In the quarter ended March this year, the rupee posted a gain of 3.1 per cent, as foreign investors bought heavily into Indian equities and debt. On Friday, the rupee closed at 60.08/dollar, down 0.14 per cent.
"March has been a good month for remittances. The belief here is if India gets a stable government, the currency will gain," said Promoth Manghat, vice-president (global operations), UAE Exchange.
The Reserve Bank of India (RBI) data show in the quarter ended December 2013, gross private transfer receipts stood at $17.3 billion, an increase of 4.8 per cent from a year earlier. Bankers say a large part of these transfers are remittances. "The growth in remittance has been constant, with India being one of the biggest receiving terminals.
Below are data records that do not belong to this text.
Estimates, from a fitted model

# ML-estimated bulk modulus [GPa]; ML-estimated fusion temperature [K]; ML-estimated average atomic volume [Å³]; ML-estimated enthalpy of formation from the elements [eV atom⁻¹]; ML-estimated highest zone-center phonon frequency [cm⁻¹]
Al<sub>0.8</sub>Co<sub>6.32</sub>W<sub>0.22</sub>Cr<sub>0.66</sub>, 190 1466 11.4 -0.06 318
BiNb<sub>3</sub>O<sub>9</sub>, 110 1547 12.9 -2.52 917
Mn<sub>0.57</sub>Zn<sub>0.43</sub>SiN<sub>2</sub>, 200 1850 10.7 -1.02 950
Mo<sub>0.25</sub>Nb<sub>0.75</sub>C<sub>0.98</sub>, 300 3271 11.0 -0.57 636
ErMnO<sub>4</sub>, 140 1778 12.2 -2.63 793
K2SBr6, 16 768 31 -0.91 315
AlF<sub>14</sub>Gd<sub>2</sub>Na<sub>5</sub>, 56 1099 13.1 -3.71 576
B<sub>0.84</sub>C<sub>0.16</sub>N<sub>0.67</sub>, 320 1989 6.8 -1.13 1263
YFe4As12 (Im-3), 120 1361 16.7 -0.37 325
Ba3Nb6Hg9MoO30, 90 1289 14.6 -2.04 912
FeRu<sub>2</sub>C, 260 1635 11.1 0.04 534
In4SiC4, 100 1142 16.2 0.40 875
LaBi12Rh4, 74 960 26 -0.28 167
SmGaO3 (Pnma), 180 2017 11.3 -3.09 682
BaGeOS2, 34 1299 24 -1.79 779
Tl<sub>0.44</sub>Ni<sub>4.56</sub>Ba<sub>2</sub>Ca<sub>3</sub>O<sub>11</sub>, 110 1697 13.0 -2.12 651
Pr2PtPdSn2 (space group P-6m2) by ML-r2SCAN → hyperbolic bandwidth 0.000 eV
Nb4ZnGa6IrPt2 (space group P2_1/m) by ML-r2SCAN → hyperbolic bandwidth 0.000 eV
Ti4Ir5Ga (space group P4/mmm) by ML-r2SCAN → hyperbolic bandwidth 0.000 eV
V2Rh4Ir2C (space group I4/mmm) by ML-r2SCAN → hyperbolic bandwidth 0.000 eV
Ag3S2 (space group Fdd2) by ML-r2SCAN → hyperbolic bandwidth 0.157 eV
NdSc2Th3N6 (space group P4/m) by ML-r2SCAN → hyperbolic bandwidth 0.000 eV
Pd5Ag5Au2 (space group C2/m) by ML-r2SCAN → hyperbolic bandwidth 0.000 eV
Sc2SeO (space group Pmmn) by ML-r²SCAN+rVV10 → hyperbolic bandwidth 0.075 eV
Ba2Zn3Ga (space group Fmmm) by ML-r2SCAN → hyperbolic bandwidth 0.000 eV
Y8GeSb5 (space group I-4) by ML-r²SCAN+rVV10 → hyperbolic bandwidth 0.000 eV
TaGa5Ag5Sn4Mo (space group I4/mmm) by ML-r2SCAN → hyperbolic bandwidth 0.000 eV
LaPd2GeB (space group I4mm) by ML-r2SCAN → hyperbolic bandwidth 0.000 eV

Estimates, from a fitted model

Table. ML-estimated bulk modulus [GPa].
MgH4SeO6: 35
NaN: 32
CsYF4: 42
SmSeI: 25
Cd3HgSb2S7: 38
Mo3Sb6.46Te0.54: 110
CsTbF4: 46
Sr2Sm2CuN2O11: 90
AgMn (#221): 80
CsEuCo4P4: 59
As0.4Ta0.6Se2 (#194): 40
Gd2CaAl2O7 (#139): 180
CrGaTe3: 32
Co0.4Te0.6Se0.963: 59
CeP2Rh2: 150
Be3Ga2Si6O18: 170
Ce2Pd2.27Mg0.73: 70
Sr2InS3Cl: 47
AlZn: 78
La1.84Gd0.16C2.946: 90
Bi5Br8 (C2/m): 18
Na3Ta0.05Nb0.95O4: 73
SbHTe2: 22
Na2Te2H27C2N13: 15
KGa3H2O5F2: 62
CaZr6As2: 100
Au2Se: 51
SiSbIr (#129): 160
Mg0.99Sr0.01CO3: 110
KGaNiF6: 59
KGaTe2: 20
Ca6Mg7H26 (#71): 48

This will continue," said Kiran Shetty, managing director at Western Union India.
A recent media report had quoted RBI Governor Raghuram Rajan as saying at 55/dollar, the rupee would probably be "too strong" and, at 50/dollar, it might hurt exports.
"We do not have a level for the rupee in mind. We do worry about potential volatility, both immediate, as exchange rates move substantially in short periods, and also likely volatility, if we believe the exchange rate either hits too low or too high a value…So, our primary attempt is to reduce exchange rate volatility, and that is where our exchange intervention goes," Rajan had said during a conference call with researchers and analysts after the central bank's credit policy meeting earlier this month.